Gromen notes that through the first five months of the fiscal year, interest and entitlements already exceeded 100% of tax receipts. A Hormuz-induced recession would crater that revenue further. The math forces a binary choice: print or default.
"The US Treasury is already underwater. If the Strait of Hormuz stays closed, the resulting recession will gut tax revenue further. This forces a binary choice: default on social security or print the difference."
- Luke Gromen, BTC Sessions
The physical supply chain fracture is immediate. Jacob Shapiro warns that while traders fixate on crude prices, the real fuse is fertilizer and plastic polymers - sectors with no strategic reserves. Missing the annual application window now guarantees lower yields and higher food prices by autumn.

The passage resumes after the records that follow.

Relaxed surfaces of InAuO2 (P63/mmc)

Miller indices refer to the conventional cell with roughly a = 3.3 Å, c = 12.2 Å. A slab's termination, or an adsorbate's site, needn't be the most stable one. Unless it was free, the lattice is the bulk crystal's, which may come from another functional.

A (10-18) slab (16 Au, 16 In and 32 O atoms), relaxed in r2SCAN:
64
Lattice="3.3197 0 0 0 26.1127 0 0 0 24.7961" pbc="T T F"
O 1.66 1.748 7.06
In 0 2.911 7.652
O 0 13.927 7.744
O 0 17.883 7.751
O 1.66 4.266 8.035
In 0 15.942 8.119
Au 1.66 9.149 8.177
O 0 25.13 8.362
Au 0 7.083 8.499
Au 1.66 20.755 8.631
In 1.66 0.288 8.651
In 1.66 13.319 8.984
O 1.66 11.166 9.081
O 0 1.618 9.392
O 1.66 15.53 9.38
Au 0 18.771 9.528
Au 1.66 5.267 9.746
O 1.66 22.578 9.7
In 0 23.971 10.093
In 0 10.945 10.537
O 0 13.095 10.482
O 0 8.82 10.559
O 1.66 25.241 10.751
Au 0 2.584 11.129
Au 1.66 16.574 11.115
O 0 19.937 11.263
O 1.66 6.232 11.558
In 1.66 21.383 11.563
In 1.66 8.431 11.819
O 1.66 10.648 11.928
O 0 22.716 11.965
Au 0 14.124 12.276
Au 1.66 0.118 12.52
O 1.66 17.639 12.831
O 0 3.594 12.868
In 0 5.811 12.978
O 0 8.01 13.238
In 0 18.972 13.233
O 1.66 20.418 13.533
Au 1.66 11.658 13.667
Au 0 23.781 13.681
O 0 15.114 14.045
O 1.66 5.422 14.237
O 1.66 1.147 14.314
In 1.66 3.297 14.259
In 1.66 16.384 14.703
Au 0 8.975 15.05
O 0 17.777 15.096
Au 1.66 21.584 15.268
O 1.66 12.624 15.404
O 0 24.825 15.416
O 0 3.076 15.715
In 0 0.923 15.812
In 0 13.954 16.146
Au 0 19.6 16.165
Au 1.66 7.159 16.297
O 1.66 15.225 16.434
Au 0 5.093 16.619
In 1.66 24.412 16.677
O 0 9.976 16.761
O 1.66 22.472 17.045
O 1.66 0.315 17.052
In 1.66 11.331 17.144
O 0 12.494 17.736

A (11-28) slab (20 Au, 20 In and 40 O atoms), relaxed in r2SCAN:
80
Lattice="5.7499 0 0 0 18.1443 0 0 0 25.2584" pbc="T T F"
O 2.19 0.717 7.08
O 3.56 9.789 7.08
O 1.976 6.198 7.907
In 2.695 8.183 7.868
O 3.774 15.27 7.907
In 3.055 17.255 7.868
Au 4.864 2.695 8.227
Au 0.886 11.767 8.227
O 0.707 8.591 8.396
O 5.043 17.663 8.396
Au 2.05 2.058 8.532
Au 3.7 11.13 8.532
In 0.096 6.667 8.817
In 5.654 15.739 8.817
O 4.858 4.796 8.947
O 0.892 13.869 8.947
O 3.914 7.366 9.492
O 1.836 16.438 9.492
In 2.909 5.415 9.669
In 2.841 14.487 9.669
Au 4.982 0.74 9.982
Au 0.767 9.813 9.982
O 1.931 3.479 10.055
O 3.818 12.551 10.055
O 1.042 6.099 10.672
O 4.708 15.171 10.672
In 0.019 4.182 10.882
In 5.731 13.254 10.882
Au 3.895 8.713 11.031
Au 1.855 17.785 11.031
O 4.833 2.237 11.365
O 0.917 11.31 11.365
O 3.847 4.889 11.619
O 1.903 13.961 11.619
In 2.872 2.965 11.965
In 2.878 12.037 11.965
Au 1.02 7.54 12.146
Au 4.73 16.612 12.146
O 1.894 1.08 12.48
O 3.855 10.152 12.48
O 0.98 3.702 12.779
O 4.769 12.774 12.779
Au 3.895 6.314 13.112
Au 1.855 15.386 13.112
In 0.003 1.817 13.294
In 5.747 10.889 13.294
O 0.972 8.965 13.639
O 4.778 18.037 13.639
O 3.792 2.544 13.894
O 1.958 11.617 13.894
Au 1.02 5.141 14.228
Au 4.73 14.213 14.228
In 2.856 0.6 14.377
In 2.894 9.672 14.377
O 3.917 7.755 14.586
O 1.833 16.827 14.586
O 0.943 1.303 15.203
O 4.806 10.375 15.203
Au 3.642 4.041 15.277
Au 2.107 13.114 15.277
In 0.034 8.439 15.589
In 5.716 17.511 15.589
O 1.039 6.488 15.767
O 4.711 15.56 15.767
O 1.983 9.058 16.311
O 3.767 18.13 16.311
In 2.971 7.188 16.441
In 2.779 16.26 16.441
Au 0.825 2.724 16.727
Au 4.925 11.796 16.727
O 3.582 5.263 16.862
O 2.168 14.335 16.862
Au 3.761 2.087 17.031
Au 1.989 11.159 17.031
In 5.57 5.671 17.391
O 4.851 7.656 17.351
In 0.18 14.743 17.391
O 0.899 16.728 17.351
O 0.685 4.065 18.178
O 5.065 13.137 18.178

A (10-16) slab (14 Au, 14 In and 28 O atoms), relaxed in r2SCAN:
56
Lattice="3.3197 0 0 0 21.2236 0 0 0 24.9656" pbc="T T F"
O 1.66 2.308 7.174
O 1.66 16.2 7.153
In 0 3.573 7.578
O 1.66 12.267 7.726
O 1.66 4.925 7.783
In 1.66 14.325 7.76
Au 0 19.172 7.767
Au 0 7.881 8.389
O 0 21.092 8.722
Au 1.66 17.286 8.825
In 1.66 1.23 9.014
In 0 11.892 9.06
O 0 14.078 9.063
O 0 9.773 9.394
O 0 2.575 9.525
Au 1.66 6.014 9.453
O 1.66 18.626 10.448
O 1.66 11.744 10.57
Au 0 15.252 10.695
In 0 20.101 10.681
In 1.66 9.598 10.813
O 1.66 0.246 11.032
Au 0 3.806 11.128
O 1.66 7.332 11.068
O 0 9.355 12.208
Au 1.66 12.95 12.25
O 0 16.441 12.318
In 0 7.204 12.483
In 1.66 17.815 12.483
O 0 19.19 12.648
Au 1.66 1.458 12.715
O 0 5.053 12.757
Au 0 10.602 13.837
O 1.66 7.075 13.897
O 1.66 14.161 13.934
In 1.66 4.809 14.153
In 0 15.53 14.285
Au 0 20.379 14.271
O 1.66 2.663 14.396
O 1.66 17.005 14.518
O 0 11.833 15.441
Au 1.66 8.393 15.513
O 0 4.634 15.571
O 0 0.329 15.902
In 0 2.516 15.906
In 1.66 13.177 15.951
Au 1.66 18.344 16.141
O 0 14.539 16.244
Au 0 6.526 16.577
In 1.66 0.082 17.205
O 1.66 2.14 17.24
O 1.66 9.482 17.182
Au 0 16.459 17.198
In 0 10.835 17.387
O 1.66 12.099 17.792
O 1.66 19.431 17.813

A (10-12) slab (16 Au, 16 In and 32 O atoms), relaxed in r2SCAN:
64
Lattice="6.6394 0 0 0 13.6363 0 0 0 24.7767" pbc="T T F"
O 6.357 10.262 7.317
O 2.901 11.5 7.541
O 1.697 4.476 8.096
O 5.008 4.557 8.064
Au 2.389 13.411 8.164
In 1.418 10.295 8.463
In 4.788 10.547 8.532
In 3.384 3.34 8.556
In 0.027 3.365 8.554
O 1.842 1.736 8.8
O 5.075 1.946 8.827
Au 1.636 6.371 8.898
Au 4.961 6.41 8.916
Au 5.039 13.312 8.948
O 1.595 8.302 9.603
O 4.922 8.311 9.67
O 3.192 10.487 9.968
O 6.59 10.591 10.029
O 0.073 3.298 10.71
O 3.358 3.314 10.728
Au 0.044 12.386 10.846
Au 3.245 12.318 10.869
In 1.712 1.911 11.01
In 5.01 1.952 11.041
In 3.282 8.662 11.01
In 6.586 8.696 11.01
O 0.035 0.636 11.554
O 3.339 0.608 11.57
Au 0.056 5.185 11.556
Au 3.361 5.171 11.622
O 0.026 7.048 12.387
O 3.343 7.05 12.426
O 1.637 9.313 12.35
O 4.954 9.314 12.39
O 1.641 2.118 13.206
O 4.945 2.09 13.222
Au 1.619 11.191 13.155
Au 4.923 11.177 13.22
In 6.609 0.774 13.736
In 3.268 0.815 13.766
In 1.697 7.7 13.766
In 5.033 7.666 13.767
Au 1.735 4.044 13.907
Au 4.935 3.976 13.93
O 1.622 13.048 14.049
O 4.907 13.065 14.066
O 5.029 5.771 14.747
O 1.788 5.875 14.809
O 0.057 8.051 15.106
O 3.385 8.06 15.174
Au 6.58 3.05 15.829
O 6.544 0.78 15.95
Au 0.018 9.952 15.861
Au 3.343 9.991 15.879
O 3.137 0.99 15.976
In 0.191 5.815 16.244
In 1.595 13.022 16.22
In 4.952 12.998 16.223
In 3.561 6.067 16.314
Au 2.59 2.951 16.613
O 6.611 11.806 16.713
O 3.283 11.886 16.681
O 2.079 4.862 17.236
O 5.263 6.1 17.46

A (10-17) slab (14 Au, 14 In and 28 O atoms), relaxed in r2SCAN with the first 21 atoms held:
56
Lattice="3.3197 0 0 1.6599 23.6197 0 0 0 24.6336" pbc="T T F"
In 1.66 4.023 10.305
O 1.66 1.845 10.422
Au 3.32 9.724 10.431
O 1.66 13.247 10.672
In 3.32 14.608 11.058
O 1.66 15.97 11.443
O 3.32 3.752 11.694
Au 3.32 19.493 11.685
In 3.32 1.574 11.81
Au 1.66 7.275 11.936
O 1.66 23.015 11.927
O 3.32 10.797 12.177
In 1.66 12.159 12.563
O 3.32 13.52 12.949
O 1.66 1.302 13.199
Au 1.66 17.043 13.19
In 3.32 22.744 13.315
Au 3.32 4.825 13.441
O 3.32 20.566 13.432
O 1.66 8.348 13.682
In 3.32 9.709 14.068
O 1.66 6.876 7.345
O 1.66 10.887 7.258
In 1.66 8.927 7.57
O 1.66 18.307 7.692
Au 3.32 2.081 8.075
Au 3.32 13.86 8.059
In 3.32 19.546 8.17
O 1.66 20.902 8.449
In 3.32 6.331 8.632
Au 1.66 0.042 8.659
O 3.32 8.552 8.813
O 3.32 4.18 8.852
Au 1.66 11.902 8.978
O 3.32 15.716 9.119
In 1.66 17.065 9.439
O 3.32 18.373 10.016
Au 1.66 21.956 10.146
O 1.66 6.183 10.159
O 1.66 11.091 14.444
Au 3.32 14.832 14.659
O 1.66 22.46 14.733
O 1.66 18.159 14.838
Au 1.66 2.559 14.888
In 1.66 20.336 14.954
O 3.32 5.979 15.076
Au 1.66 12.862 15.599
In 1.66 7.421 15.752
Au 3.32 0.661 15.878
O 3.32 8.702 15.931
In 3.32 17.782 16.087
O 3.32 19.843 16.26
O 3.32 15.827 16.397
O 1.66 3.543 16.613
In 3.32 4.906 16.936
O 1.66 6.104 17.456

A (11-27) slab (36 Au, 36 In and 72 O atoms), relaxed in r2SCAN:
144
Lattice="11.4999 0 0 2.875 16.9673 0 0 0 25.2265" pbc="T T F"
O 9.543 9.708 7.246
O 3.561 9.799 7.218
O 9.022 0.789 7.622
O 9.606 15.108 7.691
O 1.814 0.92 7.839
O 3.487 15.462 7.76
In 11.203 0.409 7.918
In 2.713 8.24 8.09
In 8.467 8.249 8.065
Au 7.275 12.176 8.136
O 7.761 6.256 8.23
Au 12.455 11.903 8.203
O 1.968 6.272 8.304
In 5.435 15.965 8.441
O 6.468 8.694 8.47
In 11.26 15.891 8.495
Au 9.646 11.146 8.606
Au 3.632 11.192 8.627
O 12.264 8.73 8.665
O 6.394 14.029 8.698
Au 5.579 2.695 8.788
Au 10.944 2.886 8.891
O 12.342 13.986 8.857
Au 8.324 2.181 9.016
In 5.874 6.8 9.077
O 7.303 16.548 9.139
Au 1.996 2.307 9.248
In 11.623 6.86 9.215
O 4.878 4.903 9.303
In 8.484 14.732 9.333
O 10.665 4.983 9.501
In 2.76 14.595 9.578
O 13.149 16.432 9.628
O 3.965 7.538 9.748
O 9.661 7.54 9.76
Au 6.468 10.141 9.869
O 3.755 12.721 10.041
O 9.623 12.7 9.991
In 2.959 5.63 10.086
In 8.679 5.605 10.057
Au 12.299 10.069 10.154
O 4.627 15.446 10.419
O 10.354 15.445 10.435
Au 4.533 0.985 10.514
O 7.827 3.608 10.49
O 1.965 3.764 10.672
In 5.679 13.558 10.702
In 11.431 13.578 10.801
Au 10.435 0.992 10.926
O 6.801 6.296 10.962
O 1.1 6.417 11.094
In 5.777 4.373 11.204
Au 3.934 9.008 11.181
Au 9.657 9.007 11.183
O 6.627 11.652 11.236
O 7.631 14.272 11.333
O 12.41 11.638 11.439
In 11.537 4.58 11.482
O 13.357 14.252 11.597
In 8.619 12.362 11.849
Au 4.674 16.942 11.821
Au 10.457 16.925 11.797
O 4.732 2.526 11.859
O 3.907 5.213 12.043
In 2.856 12.38 12.015
O 10.584 2.672 12.093
O 9.562 5.244 12.08
Au 6.785 7.884 12.295
Au 12.564 7.917 12.511
O 9.641 10.529 12.519
In 2.875 3.369 12.613
In 8.625 3.369 12.613
O 3.85 10.514 12.554
O 4.775 13.191 12.673
O 10.484 13.176 12.708
Au 7.561 15.788 12.716
Au 13.34 15.821 12.931
O 7.688 1.493 13.147
O 6.666 4.065 13.134
O 1.842 1.524 13.184
In 5.768 11.324 13.212
O 1.018 4.212 13.368
Au 3.951 6.762 13.405
Au 9.668 6.779 13.429
In 11.506 11.342 13.378
O 6.767 9.452 13.629
In 5.713 2.158 13.745
O 7.715 12.066 13.788
O 12.493 9.433 13.894
In 11.473 2.364 14.022
O 13.497 12.052 13.99
Au 4.69 14.696 14.045
Au 10.468 14.698 14.043
O 4.65 0.321 14.132
O 10.449 0.442 14.264
Au 6.815 5.746 14.301
In 8.693 10.126 14.425
In 2.946 10.147 14.524
O 3.784 2.973 14.555
O 9.423 3.129 14.736
Au 1.217 5.752 14.712
O 3.998 8.259 14.807
O 9.77 8.259 14.791
In 2.791 1.107 15.14
Au 7.826 13.636 15.073
In 8.571 1.132 15.169
O 4.87 10.983 15.185
O 10.502 11.005 15.235
Au 13.657 13.563 15.357
O 4.66 16.167 15.479
O 10.464 16.164 15.466
O 6.976 7.273 15.598
In 5.865 9.11 15.648
O 6.585 1.754 15.725
O 0.872 1.834 15.923
In 11.641 8.973 15.893
Au 3.754 4.43 15.979
In 8.502 16.844 16.011
O 1.322 7.157 16.088
In 14.251 16.905 16.15
Au 8.926 4.556 16.211
Au 6.306 3.851 16.335
Au 11.67 4.042 16.439
O 7.783 9.718 16.37
O 2.231 9.676 16.529
Au 4.993 12.512 16.599
Au 10.478 12.558 16.621
O 7.86 14.975 16.561
In 8.865 7.814 16.732
In 3.19 7.739 16.785
O 13.657 15.011 16.757
O 3.782 0.465 16.922
O 9.489 0.482 16.997
Au 7.669 11.801 17.024
Au 12.849 11.528 17.09
In 5.912 15.465 17.136
In 11.657 15.456 17.161
In 6.047 6.328 17.308
O 3.936 5.817 17.387
O 5.138 8.242 17.466
O 10.518 8.597 17.535
O 8.228 5.948 17.605
O 5.064 13.906 18.009
O 10.582 13.997 17.981

A (11-26) slab (16 Au, 16 In and 32 O atoms), relaxed in r2SCAN:
64
Lattice="5.7499 0 0 0 15.8768 0 0 0 24.6815" pbc="T T F"
O 3.55 3.56 7.137
O 4.903 11.455 7.16
Au 0.852 5.847 8.046
In 2.69 2.055 8.108
In 0.222 10.076 8.064
O 0.981 8.037 8.32
O 1.981 0.091 8.415
Au 3.67 5.113 8.354
O 2.198 10.481 8.516
Au 4.908 12.957 8.466
O 0.694 2.517 8.56
In 0.09 0.645 9.226
In 2.855 8.684 9.239
O 3.783 6.764 9.642
O 4.86 14.657 9.68
O 3.927 1.455 9.815
O 4.801 9.384 9.797
Au 2.112 12.027 9.811
Au 0.744 3.992 9.903
In 5.745 7.506 10.3
In 2.907 15.437 10.275
O 1.943 13.648 11.033
O 1.023 0.377 11.141
O 0.916 5.651 11.094
O 1.866 8.289 11.103
Au 4.765 10.975 11.133
Au 3.913 3.013 11.159
In 2.88 6.422 11.626
In 0.007 14.387 11.679
Au 1.047 2.039 12.331
O 4.766 7.322 12.276
O 3.853 15.261 12.279
O 3.859 4.649 12.406
Au 1.828 9.931 12.351
O 4.772 12.587 12.403
In 2.868 13.46 13.002
In 5.745 5.548 13.056
Au 3.86 0.996 13.549
Au 4.712 8.958 13.523
O 1.852 11.594 13.54
O 1.008 3.682 13.579
O 1.959 6.32 13.588
O 0.932 14.2 13.648
In 2.879 4.465 14.381
In 5.718 12.411 14.407
Au 2.131 7.979 14.778
O 3.824 2.586 14.885
O 4.698 10.516 14.867
Au 0.762 15.821 14.871
O 4.842 5.207 15.04
O 3.765 13.19 15.001
In 0.02 3.287 15.443
In 2.785 11.326 15.455
O 2.181 9.454 16.121
O 0.677 1.49 16.165
Au 3.716 14.891 16.215
Au 4.955 6.858 16.328
O 0.894 11.88 16.267
O 1.894 3.934 16.362
In 2.653 1.894 16.618
Au 2.023 6.124 16.636
In 0.185 9.915 16.573
O 3.722 0.516 17.521
O 5.075 8.411 17.545

A (11-27) slab (18 Au, 18 In and 36 O atoms), relaxed in r2SCAN with the first 27 atoms held:
72
Lattice="5.7499 0 0 2.875 16.9673 0 0 0 25.6148" pbc="T T F"
O 3.833 0.718 10.799
Au 0.958 3.348 10.993
O 3.833 5.979 11.187
In 5.75 15.789 11.295
O 4.792 8.633 11.404
Au 1.917 11.263 11.598
O 4.792 13.894 11.792
In 5.75 6.737 11.9
O 3.833 16.548 12.008
Au 3.833 2.211 12.203
O 0.958 4.842 12.397
In 2.875 14.653 12.505
O 1.917 7.496 12.613
Au 4.792 10.127 12.807
O 7.667 12.757 13.002
In 2.875 5.601 13.11
O 6.708 15.412 13.218
Au 0.958 1.075 13.412
O 3.833 3.705 13.606
In 5.75 13.516 13.715
O 4.792 6.36 13.823
Au 1.917 8.99 14.017
O 4.792 11.621 14.211
In 5.75 4.464 14.319
O 3.833 14.275 14.428
Au 6.708 16.905 14.622
O 0.958 2.569 14.816
O 6.36 4.18 7.099
O 2.197 12.114 7.679
In 5.512 2.585 7.932
O 4.807 0.6 8.104
Au 3.655 6.359 8.171
O 3.524 3.033 8.43
Au 6.525 5.61 8.46
In 3.105 10.56 8.512
O 3.852 8.528 8.606
Au 4.897 14.138 8.682
In 2.908 1.118 8.929
O 5.082 10.916 9.058
Au 7.798 13.526 9.076
O 4.798 16.237 9.288
In 5.747 9.032 9.539
O 0.988 1.872 9.584
Au 3.632 4.387 9.898
O 6.681 7.141 9.902
In 8.613 16.922 9.969
O 1.932 9.766 10.167
Au 4.974 12.274 10.548
O 7.67 15.023 10.521
In 2.879 7.865 10.617
O 1.922 5.245 15.069
Au 4.988 7.982 15.083
In 2.889 12.423 15.065
O 1.886 10.503 15.405
In 2.847 3.348 15.676
O 6.688 13.15 15.685
Au 3.628 15.761 15.831
O 3.837 1.439 16.005
In 5.727 11.264 16.093
O 4.801 4.019 16.315
Au 2.083 6.766 16.501
O 5.108 9.34 16.557
In 5.762 2.119 16.674
Au 4.953 6.097 16.941
O 3.819 11.766 16.9
Au 6.568 14.781 17.007
In 3.121 9.775 17.064
O 0.637 0.227 17.227
O 1.893 2.705 17.502
In 2.61 0.722 17.694
O 2.264 8.18 17.881
O 6.488 16.159 18.425

A (1 0 -1 10) slab (20 Au, 20 In and 40 O atoms), relaxed in r2SCAN:
80
Lattice="3.3197 0 0 0 31.2958 0 0 0 25.7188" pbc="T T F"
O 1.66 1.16 7.186
O 1.66 16.096 7.54
In 0 2.273 7.861
O 1.66 20.064 7.945
In 1.66 18.072 8.066
O 0 29.61 8.242
O 1.66 3.605 8.335
Au 1.66 24.89 8.399
Au 0 22.783 8.619
In 1.66 30.848 8.638
O 0 13.23 8.663
In 0 15.328 8.715
Au 1.66 8.609 8.863
Au 0 6.516 9.042
O 0 17.54 9.261
O 1.66 26.899 9.392
O 0 0.823 9.481
Au 1.66 20.867 9.762
O 1.66 10.533 9.89
In 1.66 12.757 9.875
In 0 28.288 9.857
Au 1.66 4.559 10.07
O 1.66 14.967 10.198
O 1.66 29.548 10.617
O 0 24.558 10.705
Au 0 18.489 11.019
O 0 8.094 11.193
Au 0 1.659 11.278
In 0 10.243 11.304
In 1.66 25.807 11.276
O 0 12.401 11.413
O 1.66 21.785 11.638
O 0 27.136 11.813
O 1.66 5.403 11.943
Au 1.66 15.709 12.065
In 0 23.11 12.204
In 1.66 7.589 12.406
Au 1.66 30.388 12.464
O 1.66 9.811 12.672
O 0 19.379 12.795
O 1.66 24.328 12.923
O 0 2.6 13.047
In 0 4.823 13.313
Au 0 13.319 13.255
In 1.66 20.597 13.515
Au 0 27.998 13.653
O 0 7.008 13.776
O 1.66 16.571 13.906
O 0 21.923 14.08
O 1.66 0.01 14.306
In 1.66 2.169 14.415
Au 1.66 10.752 14.441
In 0 17.9 14.442
O 1.66 4.318 14.526
Au 1.66 25.218 14.7
O 1.66 19.15 15.013
O 0 14.16 15.102
O 0 28.74 15.521
Au 0 7.852 15.649
O 0 1.878 15.829
In 0 30.951 15.844
In 1.66 15.419 15.862
Au 0 22.841 15.957
O 1.66 11.588 16.238
O 0 16.808 16.327
O 1.66 26.167 16.458
Au 1.66 5.896 16.677
Au 0 3.802 16.856
In 1.66 28.38 17.003
In 0 12.859 17.081
Au 1.66 20.924 17.1
O 1.66 30.477 17.056
Au 0 18.817 17.319
O 0 8.806 17.384
O 1.66 14.097 17.477
In 0 25.635 17.653
O 0 23.643 17.774
In 1.66 10.139 17.858
O 0 27.611 18.179
O 0 11.252 18.532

Adam Rozencwajg adds that fertilizer shipments through Hormuz threaten yields for years, creating an inflationary lag the Fed hasn't priced. We've spent fifteen years on a 'razor's edge' where record demand was met only by record-breaking yields bolstered by cheap inputs.
"A lack of nutrients today translates into smaller crop yields next year. Rozencwajg warns that we have spent fifteen years on a 'razor's edge' where record demand was met only by record-breaking yields."
- Adam Rozencwajg, Macro Voices
The domino is Japan. As an energy-importing nation holding a massive piggy bank of US debt, Japan sells Treasuries to stay liquid when oil spikes and the Yen weakens. Gromen and Lyn Alden observe Japan is already trading like an emerging market, creating a feedback loop: selling Treasuries pushes yields higher, strengthening the dollar and making oil more expensive for Japan.
When the two biggest debtor nations hit a wall simultaneously, the Treasury market loses its last reliable buyer. The Fed becomes the buyer of last resort because it has no other choice.